Comparison of Eddy Dissipation Rate Estimated From Operational Radiosonde and Commercial Aircraft Observations in the United States

Abstract

AbstractThe one‐third power of the energy dissipation rate (EDR), a primary aviation turbulence metric, is calculated using high vertical‐resolution radiosonde data (HVRRD) and compared with flight‐EDR observed from commercial airlines. Comparisons are made along the main flight routes over the United States and at z = 20–45 kft for 6 years (2012–2017).

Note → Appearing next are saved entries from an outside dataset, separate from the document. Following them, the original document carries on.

# Predictions of a model fitted to DFT for possibly hypothetical materials (not simulated directly)

[ML-HSE06 + spin-orbit coupling] junction between SiGe (Ge content 31.25%) and SiGe (Ge content 40.625%), (001) orientation, at the in-plane lattice constant of Si₀.₈₇₅Sn₀.₁₂₅ (remark: this method failed a lab check): electron barrier from the first layer into the second = 0.09 eV
[ML-r2SCAN+rVV10] PtTe–1L-GaSe interface: unrelaxed work of separation = 0.28 J/m²
[ML-DFT-r2SCAN] BaAg2SnS4 in P3121: electronic permittivity by r2SCAN = 6.04
[ML-r2SCAN+U+rVV10] Os₂NiO₆ (osmium nickel oxide) in P3̄1m: estimated band gap = 0.81 eV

Learned estimates of DFT results for materials that may not exist (not simulated directly).

crystal & space group & case & theory & remark & result \\
\hline
Y$_{2}$TaIr$_{4}$Ge$_{3}$ & P$\bar{4}$m2 & - & ML-DFT (r2SCAN) & - & plasma frequency 2.61 eV \\
β-AlScO$_{3}$/β-Al$_{0.75}$Ga$_{1.25}$O$_{3}$ on β-Al$_{0.5}$Ga$_{1.5}$O$_{3}$(010) & - & - & an ML model of a dielectric-dependent hybrid with spin–orbit coupling & this method failed a lab check & conduction-band edge of β-Al$_{0.75}$Ga$_{1.25}$O$_{3}$ above that of β-AlScO$_{3}$ -1.06 eV \\
Li$_{5}$NBr$_{2}$ & Immm & - & ML-DFT (r2SCAN) & without LO-TO splitting & ω$_{max}$(Γ) 686 1/cm \\
RbInW$_{2}$O$_{8}$ & P2/c & In-site Si, at the defect's most favorable μ limit & ML-r2SCAN with HSE06 band edges & further charges may be stable & energy of defect formation with the Fermi level at the gap centre 0.75 eV \\
amorphous Al61Ta30La9 oxide & - & - & ML-r2SCAN with HSE06's shift & a learned potential made the glass; this method failed a lab check & estimated Tauc gap 5.10 eV \\
Sr$_{2}$DyNbO$_{6}$ & P2$_{1}$/c & O-site N & ML-hybrid DFT (HSE06) & further charges may be stable; 4f levels left out & E(+/0) - E$_{VBM}$ 2.00 eV \\
magnesium aluminate (110)/strontium pyroniobate (010) heterojunction & - & - & ML-r2SCAN+rVV10 with HSE06 band edges & - & valence-band edge of MgAl$_{2}$O$_{4}$ above that of Sr$_{2}$Nb$_{2}$O$_{7}$ 0.62 eV \\
film of a-Y$_{0.8}$Ga$_{0.2}$O$_{1.5}$ on 1L tungsten disulfide & - & - & ML-r2SCAN with hybrid band edges & a learned potential made the glass; this method failed a lab check & electron barrier height 2.75 eV \\
film of YPt$_{3}$(111) on tribarium silicate (110) & - & - & ML-r2SCAN+rVV10 with HSE06 band edges & this method failed a lab check & φ$_{Bn}$ 2.32 eV \\
Fm-3m BaSe(100) on I41/amd ScVO4(101) & - & - & ML-r2SCAN+rVV10 & this method failed a lab check & ideal work of separation (W$_{sep}$) 0.64 J/m² \\
TaTe2Au3Se2 & Immm & (011) surface & ML-r2SCAN+rVV10 & - & surface energy 0.38 J/m² \\
Na2HgF4 & Fd-3m & - & ML-DFT (r2SCAN) & - & conduction-band effective mass 0.60 m₀ \\
largely disordered HfPt/a-SiO$_{2}$ gate stack & - & - & ML-DFT (r2SCAN) & a learned potential made the glass & unrelaxed interfacial separation energy per unit area 2.89 J/m² \\
1L antimonene/tantalum carbide (100) & - & - & ML-r2SCAN+rVV10 & - & unrelaxed separation energy per unit area 0.86 J/m² \\
RaCu2ThS4 & C2/m & (111) surface, from the bulk band edges & ML-hybrid DFT (HSE06) & - & ionisation energy 5.10 eV \\
K$_{4}$Na$_{2}$P$_{3}$O$_{18}$ & P4$_{2}$/mnm & for T = 300 K & ML-r2SCAN+U & - & κ$_{L}$ (isotopically pure) 0.76 W/(m K) \\
Nb$_{2}$Cr$_{3}$ & I4/mmm & - & ML-DFT (r2SCAN) & - & K$_{0}$ 156 GPa \\
Ta$_{2}$Mo$_{2}$O$_{11}$ & R$\bar{3}$m & - & ML-r2SCAN+D4 & without LO-TO splitting & ω$_{max}$(Γ) 1053 1/cm \\
Cmcm ZrSi2(010) on P212121 GeF2(100) & - & - & ML-r2SCAN+rVV10 & this method failed a lab check & ideal work of separation (W$_{sep}$) 1.66 J/m² \\
Rb$_{2}$HgO$_{2}$(001)/AlGaN$_{2}$(110) [wurtzite (10-10)] & - & - & ML-r2SCAN+rVV10 & this method failed a lab check & ideal work of separation (W$_{sep}$) 0.76 J/m² \\
Ca$_{3}$Tc/a-HfSiO$_{4}$ gate stack & - & - & ML-DFT (r2SCAN) & a learned potential made the glass; this method failed a lab check & Φ$_{m}$,eff 3.66 eV \\
Ba & P6$_{3}$/mmc & dilute limit of Mo doping & ML-DFT (r2SCAN) & - & heat of solution ΔH$_{sol}$ from the pure element 1.94 eV \\
In0.5Ga0.5As0.5Sb0.5/AlAs0.3125Sb0.6875 on In0.8125Ga0.1875P(001) & - & - & ML-HSE06 with spin–orbit coupling & this method failed a lab check & conduction-band edge of AlAs$_{0.3125}$Sb$_{0.6875}$ above that of In$_{0.5}$Ga$_{0.5}$As$_{0.5}$Sb$_{0.5}$ 0.38 eV \\
zinc metavanadate (001)/lanthanum yttrium oxide (110) & - & - & ML-r2SCAN+rVV10 & this method failed a lab check & ideal work of separation (W$_{sep}$) 1.44 J/m² \\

The horizontal distributions of moderate‐or‐greater (MOG) ratio of HVRRD‐EDR show large values over the Rocky Mountains, consistent with those of flight‐EDR. Vertically, the MOG ratios of HVRRD‐EDR show local peaks at z = 20–23 kft and 41–44 kft, while those of flight‐EDR at z = 23–26 kft and 35–41 kft. Temporally, HVRRD‐EDR has maximum MOG values in JJA and minimum values in DJF at z = 20–30 kft, which is opposite to the flight‐EDR. At z = 30–40 kft, HVRRD‐EDR shows nearly no seasonal variation but flight‐EDR has large values in MAM and small values in JJA. At z = 40–45 kft, HVRRD‐EDR (flight‐EDR) shows large values in MAM and small values in SON (DJF). Discrepancies in spatiotemporal distributions between the two data sets likely stem from: (a) turbulence observed from the two data sets cannot be the same event, (b) the limitation of HVRRD‐EDR in capturing shear‐instability under statically stable condition (i.e., Kelvin‐Helmholtz instability) which probably accounts for most flight‐EDR events at upper levels, and (c) limitation in aircraft measurements response to fluctuations at smaller scales than the aircraft size.